The final version of the ZOTAC SONIX will be faster than the preliminary version of the SSD demonstrated at CES, with the shipping version rated for sequential read performance of 2600 MB/s and sequential write performance of up to 1300 MB/s. The initial flavor of the ZOTAC SONIX SSD will offer 480 GB capacity, will be equipped with 512 MB of DDR3 DRAM cache and will come in half-length half-height PCI Express 3.0 x4 card form-factor. The drive will consume 5.57W when performing read operations, 7.27W while writing and 0.5W in idle mode, according to the supplier.
|ZOTAC SONIX PCIe SSD Specifications|
|DRAM Cache||512 MB DDR3 SDRAM|
|Sequential Read||2600 MB/s|
|Sequential Write||1300 MB/s|
|Active Power (Read/Write)||5.57 W/7.27 W|
|Idle Power||0.5 W|
|Interface and Form-Factor||PCIe 3.0 x4 HHHL card|
The ZOTAC SONIX SSD will be among the first solid-state drives to use Phison’s PS5007-E7 controller demonstrated in mid-2015. The chip fully supports NVMe 1.2 protocol, error correction with 120-bit/2KB BCH code, NVMe L1.2 power saving mode, end-to-end data path protection, advanced global wear-leveling, an AES-256 engine and so on. The PS5007-E7 has eight NAND flash transfer channels and can perform up to 300K random read IOPS (input/output operations per second) as well as 200K random write IOPS. As we reported back in January, the PS5007-E7 had been finalized and the final firmware was due in February.
As expected, the ZOTAC SONIX drive will use Toshiba’s multi-level cell (MLC) NAND flash memory and will be positioned as ZOTAC’s premium offering. The product will hit the market in mid-March at the price of $369.99, which is comparable to that of Kingston’s HyperX Predator M.2 480 GB SSD ($364.99) as well as Samsung’s 950 Pro M.2 512 GB SSD ($327.99).
It should be noted that Phison not only develops controllers, but sells packages consisting of a controller, NAND flash memory, firmware and even production services. The majority of Phison-based SSDs are made by a contract manufacturer under supervision of the controller developer. While the approach somewhat constraints innovation of SSD suppliers because drives based on the same Phison controller offer similar feature-set and performance, it also guarantees relatively high quality, competitive pricing and broad availability.
If ZOTAC starts to ship its SONIX PCIe SSD in mid-March, other partners of Phison, including Corsair, Kingston, Mushkin, Patriot, PNY and other will likely follow shortly. As a result, the market should have a significant number of PCIe 3.0 x4 and M.2 SSDs with up to 2600 MB/s sequential read performance based on MLC NAND memory.

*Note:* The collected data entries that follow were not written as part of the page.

First-principles data

DFT (r2SCAN) predicts that BaY2Ge3O10 in P21/m has a square root of the a-axis mean-square displacement of Ge at 298 K of 0.071 Å, an rms displacement u_rms of Ge along [010] at T = 298 K of 0.080 Å, a square root of the c-axis mean-square displacement (MSD) of Ge at 298 K of 0.071 Å, a square root of the a-axis mean-square displacement of O at 298 K of 0.097 Å, an rms displacement u_rms of O along [010] at T = 298 K of 0.105 Å and a square root of the c-axis mean-square displacement (MSD) of O at 298 K of 0.102 Å.
DFT (r2SCAN) predicts that GaTaO4 in C2/m has a square root of the a-axis mean-square displacement of Ga at 298 K of 0.067 Å, an rms displacement u_rms of Ga along [010] at T = 298 K of 0.066 Å, a square root of the c-axis mean-square displacement (MSD) of Ga at 298 K of 0.061 Å, a square root of the a-axis mean-square displacement of Ta at 298 K of 0.060 Å, an rms displacement u_rms of Ta along [010] at T = 298 K of 0.052 Å and a square root of the c-axis mean-square displacement (MSD) of Ta at 298 K of 0.056 Å.
DFT (r2SCAN) gives As3Sc4Te in Cmmm a square root of the a-axis mean-square displacement of Te at 298 K of 0.075 Å, an rms displacement u_rms of Te along [010] at T = 298 K of 0.075 Å and a square root of the c-axis mean-square displacement (MSD) of Te at 298 K of 0.078 Å.
DFT (r2SCAN) predicts that CaOSZn in Pnma has a square root of the a-axis mean-square displacement of O at 298 K of 0.089 Å, an rms displacement u_rms of O along [010] at T = 298 K of 0.093 Å, a square root of the c-axis mean-square displacement (MSD) of O at 298 K of 0.087 Å, a square root of the a-axis mean-square displacement of S at 298 K of 0.087 Å, an rms displacement u_rms of S along [010] at T = 298 K of 0.084 Å and a square root of the c-axis mean-square displacement (MSD) of S at 298 K of 0.093 Å.
r²SCAN+rVV10 predicts that Eu2IP in R-3m has a square root of the c-axis mean-square displacement (MSD) of Eu at 298 K of 0.101 Å, a square root of the mean-square displacement (MSD) of Eu along an axis normal to c at 298 K of 0.101 Å, a square root of the c-axis mean-square displacement (MSD) of P at 298 K of 0.109 Å, a square root of the mean-square displacement (MSD) of P along an axis normal to c at 298 K of 0.095 Å, a square root of the c-axis mean-square displacement (MSD) of I at 298 K of 0.105 Å and a square root of the mean-square displacement (MSD) of I along an axis normal to c at 298 K of 0.116 Å.
r²SCAN+U predicts that B2Ba2CoO6 in C2/m has a square root of the a-axis mean-square displacement of B at 298 K of 0.081 Å, an rms displacement u_rms of B along [010] at T = 298 K of 0.077 Å, a square root of the c-axis mean-square displacement (MSD) of B at 298 K of 0.089 Å, a square root of the a-axis mean-square displacement of O at 298 K of 0.088 Å, an rms displacement u_rms of O along [010] at T = 298 K of 0.084 Å and a square root of the c-axis mean-square displacement (MSD) of O at 298 K of 0.123 Å.
r²SCAN+U predicts that F6FeLiMn in P321 has a square root of the c-axis mean-square displacement (MSD) of Li at 298 K of 0.139 Å, a square root of the mean-square displacement (MSD) of Li along an axis normal to c at 298 K of 0.131 Å, a square root of the c-axis mean-square displacement (MSD) of Mn at 298 K of 0.091 Å, a square root of the mean-square displacement (MSD) of Mn along an axis normal to c at 298 K of 0.094 Å, a square root of the c-axis mean-square displacement (MSD) of Fe at 298 K of 0.094 Å and a square root of the mean-square displacement (MSD) of Fe along an axis normal to c at 298 K of 0.085 Å.
DFT (r2SCAN) gives Cu4K2Se9Y4 in C2/m a square root of the a-axis mean-square displacement of K at 298 K of 0.143 Å, an rms displacement u_rms of K along [010] at T = 298 K of 0.129 Å, a square root of the c-axis mean-square displacement (MSD) of K at 298 K of 0.171 Å, a square root of the a-axis mean-square displacement of Y at 298 K of 0.097 Å, an rms displacement u_rms of Y along [010] at T = 298 K of 0.086 Å and a square root of the c-axis mean-square displacement (MSD) of Y at 298 K of 0.092 Å.
r²SCAN+rVV10 gives UO2(O2)·4H2O in C2/c a square root of the a-axis mean-square displacement of U at 298 K of 0.099 Å, an rms displacement u_rms of U along [010] at T = 298 K of 0.133 Å, a square root of the c-axis mean-square displacement (MSD) of U at 298 K of 0.079 Å, a square root of the a-axis mean-square displacement of O at 298 K of 0.126 Å, an rms displacement u_rms of O along [010] at T = 298 K of 0.179 Å and a square root of the c-axis mean-square displacement (MSD) of O at 298 K of 0.124 Å.
DFT (r2SCAN) predicts that CuLaO8W2 in P-1 has a square root of the a-axis mean-square displacement of W at 298 K of 0.068 Å, an rms displacement u_rms of W along [010] at T = 298 K of 0.070 Å, a square root of the c-axis mean-square displacement (MSD) of W at 298 K of 0.076 Å, a square root of the a-axis mean-square displacement of O at 298 K of 0.092 Å, an rms displacement u_rms of O along [010] at T = 298 K of 0.097 Å and a square root of the c-axis mean-square displacement (MSD) of O at 298 K of 0.102 Å.
r²SCAN+U predicts that LaNiO2(O2) in P-1 has a square root of the a-axis mean-square displacement of La at 298 K of 0.073 Å, an rms displacement u_rms of La along [010] at T = 298 K of 0.082 Å, a square root of the c-axis mean-square displacement (MSD) of La at 298 K of 0.082 Å, a square root of the a-axis mean-square displacement of Ni at 298 K of 0.088 Å, an rms displacement u_rms of Ni along [010] at T = 298 K of 0.089 Å and a square root of the c-axis mean-square displacement (MSD) of Ni at 298 K of 0.071 Å.
r²SCAN+U predicts that NdO3V in P-1 has a square root of the a-axis mean-square displacement of Nd at 298 K of 0.069 Å, an rms displacement u_rms of Nd along [010] at T = 298 K of 0.069 Å, a square root of the c-axis mean-square displacement (MSD) of Nd at 298 K of 0.067 Å, a square root of the a-axis mean-square displacement of V at 298 K of 0.057 Å, an rms displacement u_rms of V along [010] at T = 298 K of 0.057 Å and a square root of the c-axis mean-square displacement (MSD) of V at 298 K of 0.055 Å.
DFT (r2SCAN) predicts that CaZnSbF in P4/nmm has a square root of the c-axis mean-square displacement (MSD) of Ca at 298 K of 0.131 Å, a square root of the mean-square displacement (MSD) of Ca along an axis normal to c at 298 K of 0.114 Å, a square root of the c-axis mean-square displacement (MSD) of Zn at 298 K of 0.146 Å, a square root of the mean-square displacement (MSD) of Zn along an axis normal to c at 298 K of 0.126 Å, a square root of the c-axis mean-square displacement (MSD) of Sb at 298 K of 0.117 Å and a square root of the mean-square displacement (MSD) of Sb along an axis normal to c at 298 K of 0.115 Å.
DFT (r2SCAN) gives Al3Ir in P63/mmc a square root of the c-axis mean-square displacement (MSD) of Ir at 298 K of 0.059 Å, a square root of the mean-square displacement (MSD) of Ir along an axis normal to c at 298 K of 0.068 Å, a square root of the c-axis mean-square displacement (MSD) of Al at 298 K of 0.083 Å and a square root of the mean-square displacement (MSD) of Al along an axis normal to c at 298 K of 0.083 Å.
DFT (r2SCAN) gives AlCa2O6Ta in P21/c a square root of the a-axis mean-square displacement of Ta at 298 K of 0.051 Å, an rms displacement u_rms of Ta along [010] at T = 298 K of 0.051 Å, a square root of the c-axis mean-square displacement (MSD) of Ta at 298 K of 0.050 Å, a square root of the a-axis mean-square displacement of O at 298 K of 0.073 Å, an rms displacement u_rms of O along [010] at T = 298 K of 0.075 Å and a square root of the c-axis mean-square displacement (MSD) of O at 298 K of 0.074 Å.
r²SCAN+rVV10 gives MnP2Rb2S6 in P21/c a square root of the a-axis mean-square displacement of Rb at 298 K of 0.190 Å, an rms displacement u_rms of Rb along [010] at T = 298 K of 0.174 Å, a square root of the c-axis mean-square displacement (MSD) of Rb at 298 K of 0.161 Å, a square root of the a-axis mean-square displacement of Mn at 298 K of 0.107 Å, an rms displacement u_rms of Mn along [010] at T = 298 K of 0.162 Å and a square root of the c-axis mean-square displacement (MSD) of Mn at 298 K of 0.138 Å.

Competition between various suppliers will naturally affect prices of actual products, which is good for the end-user. Keeping in mind that Samsung’s 950 Pro M.2 512 GB SSD already costs $328, it looks like prices of high-end PCIe NVMe SSDs this year will get very competitive. Moreover, when and if new SSDs based on SandForce's SF3500 controller arrive, things will get even more intense.